The point is that distant tectonic events produce microclimates, which in turn affect macroclimates, which in turn affect microclimates farther away.
Such as the intersection at 20th & Market, in Philadelphia. I suppose you could produce a wind-map of the Greater Philadelphia region, and here’s where we leave landscape and hit architecture: what buildings could be removed, starting fifty miles away, that would change the unmoving tornado of wind at 20th & Market? Moving closer – within ten miles – which walls or fences could be built just a foot higher – or lower – to augment the effect? Does a new housing development in Montgomery County make it easier or harder to walk across 20th & Market?
Moving closer, into the intersection itself, could you actually map-out the thermal vortices and architectural directions that shape the wind within the intersection, and then build special “wind mirrors,” or redirectional shields, controlled by a central computer, that, in certain positions, entirely negate, erase, eliminate, and deny the wind from forming in the first place?
You toggle the little wind mirrors until the wind disappears – and suddenly the intersection goes silent. The skirts of financial professionals flutter back to knee-height. Comb-overs stayed combed over. I stop grimacing.
Could you attach wind mirrors to every building in the city, producing an artificial microclimate specific to Philadelphia?
Could you do the same to New York City, and to Boston, and to Washington DC, and then arrange them all so that extremely high-powered, hurricane-like winds blow northeastward, destroying Halifax and grounding planes at London’s Heathrow?
The Wind Gun. Or: How to weaponize a landscape.
You could rig sailing contests. Neutralize rainstorms. Assist sunbathers perturbed by the hubris of a cloudy atmosphere.
Stay tuned for a similar idea, actually… Soon.

One thought on “Wind mirrors at 20th & Market, or: feeling the microclimates of distant tectonic events”

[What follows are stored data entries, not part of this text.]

crystal  symmetry  system  functional  result
orthorhombic Na2Sc3Sn5  #36  -  ML-DFT-r2SCAN  modulus of elasticity in tension 59 GPa
Zr6IrIn  R-3  -  ML-DFT-r2SCAN  formation energy E_f calculated with spin–orbit coupling (SOC) -0.37 eV per atom
monoclinic La2ZnVO6  #14  -  ML-r2SCAN+U  hydrostatic bulk modulus 164 GPa
Ca2CuBi  P4/mmm  -  ML-r2SCAN+rVV10  electronic DOS at the Fermi energy 0.287 per eV per atom
monoclinic Ba2LaAg5O6  #12  -  ML-DFT-r2SCAN  predicted band-gap energy (incl. SOC) 1.64 eV
trigonal ScAg2InO4  #164  T/K = 300  ML-DFT-r2SCAN  thermal-conductivity-weighted median phonon group velocity 3.15 km/s
film of Tl(0001) on HfC(001)  -  -  ML-r2SCAN+rVV10  equilibrium interface separation d_eq 2.74 Å
monoclinic K3Na3Al6Te2Se6S4  #15  -  ML-r2SCAN+rVV10  V/N 27.0 Å^3/atom
trigonal strontium phosphide (Sr3P2)  #164  -  ML-r2SCAN+rVV10 shifted to the HSE06 gap  absorption threshold for vertical transitions at α = 1 μm⁻¹ 1.92 eV
I4/mmm Rb2CaH4(001) on P-4m2 Ga2AsP(100) [zincblende (110)]  -  -  ML-r2SCAN+rVV10  interfacial dipole energy -2.15 eV
tetragonal Sc8As3P3S  #83  -  ML-DFT-r2SCAN  fraction of incident sunlight absorbed by an opaque specimen 61.2 %
cubic rubidium magnesium fluoride (RbMgF3)  #221  -  ML-DFT-r2SCAN  F_vib including zero-point energy at 50 K 46.1 meV/atom
Tc16N21  P3  -  ML-DFT-r2SCAN  crystal density 8.12 g cm⁻³
SrYMg5GaAg  Cmmm  -  ML-DFT-r2SCAN  plasmonic quality factor −ε_1/ε_2 at 633 nm 0.45
Y3Ga5O12 garnet  -  T/K = 300  ML-DFT-r2SCAN  thermal-conductivity-weighted median phonon group velocity 3.77 km/s
Rh(111) on HfGeO4(001) (scheelite structure)  -  -  ML-r2SCAN+rVV10  equilibrium interface separation d_eq 1.92 Å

- 81.2SiO2-14.6CaO-4.2B2O3 glass (mol%): ML-r2SCAN+rVV10 (remark: a learned potential made the glass) Young's modulus 61 GPa
- tetragonal TiGeIr2Pt2Al2 [P-4m2]: ML-r2SCAN plasma frequency 3.86 eV
- triclinic Ca2(Se2O5)(SeO3) [P-1], Br dopant on an O site: ML-r2SCAN with HSE06 band edges (remark: further charges may be stable) (-/0) charge transition level above the VBM 2.95 eV
- Pm-3n Nb3Sn(111) on R-3m TlBiTe2(0001): ML-r2SCAN+rVV10 with HSE06 band edges (remark: this method failed a lab check) n-type barrier height -0.34 eV
- AgMg(110) on Ta2O5(111) (B-type pentoxide structure): ML-r2SCAN+rVV10 (remark: this method failed a lab check) W_sep 1.08 J/m²
- rhombohedral Fe3Al13 [R3c]: ML-r2SCAN shear modulus 71 GPa
- amorphous SiO2/HfO2 with an oxide layer of 75% Mg and 25% Eu: ML-r2SCAN (remark: a learned potential made the glass; this method failed a lab check; the HfO2 is largely crystalline) threshold voltage shift ΔV_th -0.367 V
- triclinic ZrScInAgBiPt [P-1]: ML-r2SCAN electron effective mass 0.86 m_e
- orthorhombic Ca15Y6Hf4Si2N24 [Pbcn]: ML-HSE06 optical permittivity ε_opt 5.72
- triclinic Ba2IrUS6 [P-1]: ML-r2SCAN, with PBEsol+U's ε∞ ε(0) 25.5
- triclinic Ba2CaGeH4Cl6 [P-1]: ML-r2SCAN ΔH_f -1.73 eV/atom
- Ge30As13Ga5Se52 glass: ML-HSE06 (remark: a learned potential made the glass) predicted band gap excluding tail states 1.98 eV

  1. So since it is the windiest corner in the world and since we can’t just use all that wind just to shut down Heathrow which is doing a pretty good job of doing that itself why don’t we set up some wind turbines to generate the electricity we now make by burning oil, the bane of our western addictive society? Come on Mr. Nutter, cut the red tape and lets get those windmills up and running. They can be above the traffic so that the maurauding taxis and ignorant drivers can still sideswipe bicyclists and threaten pedestrians. We have a gold mine right here in wretched old Philly. I live at 19th and JFK. I have nearly had my nickers blown off on any of a number of corners in my neighborhood and even though that was fun I marvel that I’m the only person I know who thinks a wind turbine or ten are desperately missing from this picture. Screw the New River City, to hell with the American Commerce Center! Until I get a wind mill over the Septa tracks between my building, Kennedy House, and
    30th Street Station I don’t want one more ton of concrete poured. What will it take to recognize this powerful wind tunnel? Why am I the only jerk who thinks like this? Heathrow can shut itself down, British Air needs no help from us, lets just work on powering up Center City with our own FREE wind courtesy of the west wind and the path the Schuylkill River takes at this particular little quirk in geography.